Twenty years since Irishman Dermot Weld won the Melbourne Cup with Vintage Crop, Australia's greatest race has become dominated by international horses.
And in 2013 it will be no different.
Of the 135 horses entered for this year's $6.2 million race, 28 are internationally-trained while another 40 are imports who are now locally trained.
The first four horses in the English St Leger, the first three in the Irish St Leger and the US St Leger 2013 winner Dandino are all making the journey down under.
Last year's Melbourne Cup winner, the Lloyd Williams-owned Green Moon, will be gunning for back-to-back wins while there is a chance that 2011 winner, French champion Dunaden, will run.
Williams has 12 entries altogether.
Racing Victoria international recruitment officer Leigh Jordon said Dunaden's prospects of coming rose from zero to fifty per cent after his nomination was received.
Jordan says Dunaden is due to run in Prix Foy at Longchamp on Sunday week and he's hoping for a strong showing so connections will be tempted to have another tilt at the Cup.
Weld has entered Pale Mimosa and Voleuse de Coeurs while fellow Irish trainer Aiden O'Brien has Ernest Hemingway, Foundry and Leading Light.
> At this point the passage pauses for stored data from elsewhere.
DFT results

SrRhGa2 (space group R-3m, #166) was studied in r2SCAN meta-GGA, where its resistivity times mean free path along worst axis equals 81.6 ×10⁻¹⁶ Ω m².
ordered Hf0.5Ti0.5Rh (space group Cmcm, #63) was studied in r2SCAN meta-GGA, where its resistivity times mean free path along worst axis equals 12.9 ×10⁻¹⁶ Ω m².
TiPd4Zn3 (space group I4/mmm, #139) was studied in r2SCAN meta-GGA, where its resistivity times mean free path along worst axis equals 45.7 ×10⁻¹⁶ Ω m².
Within r2SCAN meta-GGA, Y2IrZn (space group P21/m, #11) is found to have a resistivity times mean free path along worst axis of 28.5 ×10⁻¹⁶ Ω m².
Within r2SCAN meta-GGA, CuAg2Au (space group P4/nmm) is found to have a resistivity times mean free path along worst axis of 11.7 ×10⁻¹⁶ Ω m².
Within r2SCAN meta-GGA, Zr2AlGe (space group P21/m) is found to have a resistivity times mean free path along worst axis of 36.1 ×10⁻¹⁶ Ω m².
Within r2SCAN meta-GGA, SrLa2Ru (space group P-3m1) is found to have a resistivity times mean free path along worst axis of 36.7 ×10⁻¹⁶ Ω m² and a spin polarisation of current of 22 %.
Within r2SCAN meta-GGA, Ag2Zn (space group C2/c, #15) is found to have a resistivity times mean free path along worst axis of 11.0 ×10⁻¹⁶ Ω m².
V2RhAu (space group P4/mmm, #123) was studied in r2SCAN meta-GGA, where its resistivity times mean free path along worst axis equals 10.5 ×10⁻¹⁶ Ω m².
Within r2SCAN meta-GGA, Y2Pd5Cu (space group Pbam, #55) is found to have a resistivity times mean free path along worst axis of 24.9 ×10⁻¹⁶ Ω m².
Within r2SCAN meta-GGA, Na4PaPu3S8 (space group R-3m) is found to have a resistivity times mean free path along worst axis of 355 ×10⁻¹⁶ Ω m² and a spin polarisation of current of 100 %.
AgTe (space group C2/m, #12) was studied in r2SCAN+rVV10, where its resistivity times mean free path along worst axis equals 64.9 ×10⁻¹⁶ Ω m².
Within r2SCAN+rVV10, BaGaBi (space group P63mc, #186) is found to have a resistivity times mean free path along worst axis of 281 ×10⁻¹⁶ Ω m².
V5Mo (space group C2/m, #12) was studied in r2SCAN meta-GGA, where its resistivity times mean free path along worst axis equals 10.8 ×10⁻¹⁶ Ω m².
Within r2SCAN meta-GGA, Co2Ni2Pt5 (space group C2/m, #12) is found to have a resistivity times mean free path along worst axis of 11.2 ×10⁻¹⁶ Ω m² and a spin polarisation of current of 35 %.
Within r2SCAN meta-GGA, Sr2Au4SnGe3 (space group P-4m2) is found to have a resistivity times mean free path along worst axis of 22.1 ×10⁻¹⁶ Ω m².
TiCoB (space group Pnma) was studied in r2SCAN meta-GGA, where its resistivity times mean free path along worst axis equals 17.6 ×10⁻¹⁶ Ω m².
V2Ru3Pd3 (space group Pmmm, #47) was studied in r2SCAN meta-GGA, where its resistivity times mean free path along worst axis equals 15.9 ×10⁻¹⁶ Ω m².
Zr3Ti3Ga2Si (space group P-62m, #189) was studied in r2SCAN meta-GGA, where its resistivity times mean free path along worst axis equals 29.2 ×10⁻¹⁶ Ω m².
Within r2SCAN meta-GGA, Ta4Nb2Si3C3 (space group C2/c, #15) is found to have a resistivity times mean free path along worst axis of 19.3 ×10⁻¹⁶ Ω m².
Ti8Sb (space group I4/mmm, #139) was studied in r2SCAN meta-GGA, where its resistivity times mean free path along worst axis equals 16.5 ×10⁻¹⁶ Ω m².
Ti4CSb (space group C2/c, #15) was studied in r2SCAN meta-GGA, where its resistivity times mean free path along worst axis equals 31.4 ×10⁻¹⁶ Ω m².
HfCu3 (space group Pmmn, #59) was studied in r2SCAN meta-GGA, where its resistivity times mean free path along worst axis equals 16.3 ×10⁻¹⁶ Ω m².
ordered Sr4As2.5P0.5 (space group I-4, #82) was studied in r2SCAN+rVV10, where its resistivity times mean free path along worst axis equals 35.8 ×10⁻¹⁶ Ω m².
Ni7Rh2Cu (space group P-1, #2) was studied in r2SCAN meta-GGA, where its resistivity times mean free path along worst axis equals 13.3 ×10⁻¹⁶ Ω m² and its spin polarisation of current equals 49 %.
YAg6Sn6 (space group Immm, #71) was studied in r2SCAN meta-GGA, where its resistivity times mean free path along worst axis equals 28.5 ×10⁻¹⁶ Ω m².
Within r2SCAN meta-GGA, Mg8AuSn2 (space group Immm, #71) is found to have a resistivity times mean free path along worst axis of 27.0 ×10⁻¹⁶ Ω m².
Within r2SCAN+rVV10, La4SnP2 (space group I-42d, #122) is found to have a resistivity times mean free path along worst axis of 39.9 ×10⁻¹⁶ Ω m² and a spin polarisation of current of -13 %.
Within r2SCAN meta-GGA, BaLaAl2Ge (space group Cmcm, #63) is found to have a resistivity times mean free path along worst axis of 662 ×10⁻¹⁶ Ω m².
Within r2SCAN meta-GGA, Eu2AuGe3 (space group Fmmm, #69) is found to have a resistivity times mean free path along worst axis of 71.5 ×10⁻¹⁶ Ω m² and a spin polarisation of current of 21 %.
Within r2SCAN meta-GGA, Y2AgIn2 (space group C2/m, #12) is found to have a resistivity times mean free path along worst axis of 41.6 ×10⁻¹⁶ Ω m².
Within r2SCAN meta-GGA, ordered Zr0.5Ti0.5Sb0.5P0.5 (space group P-3m1, #164) is found to have a resistivity times mean free path along worst axis of 47.6 ×10⁻¹⁶ Ω m².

In the two decades since Vintage Crop's win, the Melbourne Cup has been won by four more international raiders - Media Puzzle (2002), Delta Blues (2006), Americain (2010) and Dunaden.
Cups king Bart Cummings, with 12 Melbourne Cup winners behind him, has limited his chances of a 13th with just one entry - the veteran Precedence - who he now trains with his grandson James. Precedence has finished eighth, 11th and ninth, in his previous three Cups.
Racing Victoria's general manager of racing Greg Carpenter said the winners of this year's Perth, Adelaide, Sydney and Auckland cups had also nominated.
"It's not just about the internationals," Carpenter said.
"We have enormous strength of quality amongst the locally-trained horses and to have all those staying race winners on the Australian calendar heading towards this Melbourne Cup underlines the undoubted strength of the nominations."